Assuming I needed a current ID, as much as having one, I just automatically showed my expired license along with the temp to the counter person at  check-in. No snags, not a hiccup. Next,  I handed a  security person just my  license, he said while I was in the middle of fishing for the temp, it was expired.

Yet when I offered him my temp, waved it away with, telling me, naw it’s cool. He could’ve been doing this to keep the line moving, or he’d thought since I offered it, chances are I had it, so the risk I didn’t was slighter. I’d spent 7.5 hours at the DMV because of this, so you can imagine I’d kick the tires a bit,

However, I put it to the test going through security for the return flight. When the TSA asked for my ID, I only gave him my expired one. While he also pointed out it was expired, but when I asked if he wanted to see the temp, what did he say? “Naw. You’re allowed to travel on an expired ID for up to a year.”

Of course, my first thought was, I didn’t have to spend 7.5 hours at the DMV after all. But at the same time I  knew I really actually had to. I mean, my driver’s license had expired. I was deceiving myself thinking it was up for debate. Still I realize if I’d known I could’ve travel with an expired license, I would’ve done that. And I’d be returning home to the insanity and stress of driving without a valid license–and valid registration. But crazier still, if I hadn’t already dealt with it, I  wouldn’t have immediately taken care of it now. I’d probably have to get my car impounded, before I finally actually dealt with it. And even then I couldn’t say for certain.

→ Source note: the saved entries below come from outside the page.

O -0.987 14.198 22.664
O -3.664 14.308 22.949
O 6.997 14.307 22.948
Si -2.346 3.284 23.042
Si -2.347 13.361 23.042
Si 0.178 5.156 23.173
Si 0.178 15.234 23.173
Si -3.821 5.809 23.291
Si -3.821 15.886 23.291
O -5.355 6.324 23.553
O 5.307 6.324 23.553
Si -5.723 7.897 23.844
Si 4.938 7.898 23.844
O -0.475 6.367 23.991
O -0.475 16.445 23.99
O -4.271 8.54 24.073
O 6.39 8.54 24.071
Si -9.643 10.854 24.078
Si 1.018 10.855 24.078
Si 2.322 3.395 24.203
O 1.207 4.543 24.245
Si 2.322 13.473 24.203
O 1.208 14.621 24.245
O -0.53 10.736 24.449
O 10.132 10.736 24.448
O -8.765 9.597 24.539
O 1.897 9.598 24.537
O -2.096 12.861 24.567
O 8.566 12.861 24.567
O -2.967 5.996 24.663
O -2.966 16.074 24.664
O -9.011 12.143 24.825
O 1.65 12.144 24.825
O -3.102 10.522 25.032
O 7.559 10.523 25.029
Si -1.562 6.665 25.125
O -6.664 8.237 25.13
O 3.998 8.238 25.13
O -1.777 8.262 25.062
O -7.064 13.827 25.109
O 3.598 13.828 25.11
Si -1.561 16.743 25.125
O -1.777 18.34 25.062
Si -3.232 8.935 25.213
Si 7.43 8.936 25.211
Si -1.775 11.416 25.203
Si 8.887 11.417 25.202
Si -7.819 9.181 25.778
Si 2.842 9.181 25.777
O -1.125 6.132 26.591
O -3.755 8.403 26.638
O 6.905 8.406 26.636
O -7.276 10.493 26.628
O 3.385 10.494 26.627
Si -6.62 14.071 26.64
Si 4.043 14.072 26.639
O -1.123 16.21 26.59
H 0.418 3.618 26.796
O 1.887 8.377 26.805
O -1.503 11.411 26.789
O 9.158 11.411 26.788
H 0.418 13.696 26.796
O 1.888 18.453 26.807
O 4.113 5.618 26.867
O -5.07 13.55 26.85
O 5.592 13.551 26.851
O 4.115 15.696 26.867
H -4.691 11.078 27.204
H 5.971 11.08 27.203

What’s the lesson? You want something? Stay on top of the shit in front of you, because otherwise, that shit will stay on top of you, preventing you from getting something you really want.

Because, are you really going to give up on what you find meaningful or want to do?

I also realized something else interesting recently. I’m a drummer—I play drums. I couldn’t say this before. Not without qualifying it. I’d say, I’m learning to play drums, because it gave me an out. Not because I’m terrible—though I’ll be the first to admit, I suck. Really, it’s not about that, but my taking ownership that I play. Drumming was the first thing that meant a lot to me, that I let myself suck at. This doesn’t mean I didn’t suck at past things, but I just didn’t let myself be aware that I was. So while I didn’t suck at many things—it was because I didn’t pursue many things to suck at.

But this isn’t what I realized, this was just background.

So, recently I was playing music—jamming, with a friend—another middle age man, in similar profession. Between songs we were getting stupid, and I said, “I could totally be a great drummer. I just have to develop finer motor skills and have command over muscle memory.” I slowed while the flow of stupidity continued without me. You know, I realized, that’s a good point. And true. I mean, yeah, mastering motor skills and muscle memory is a tall order. But no taller than my making the effort, right?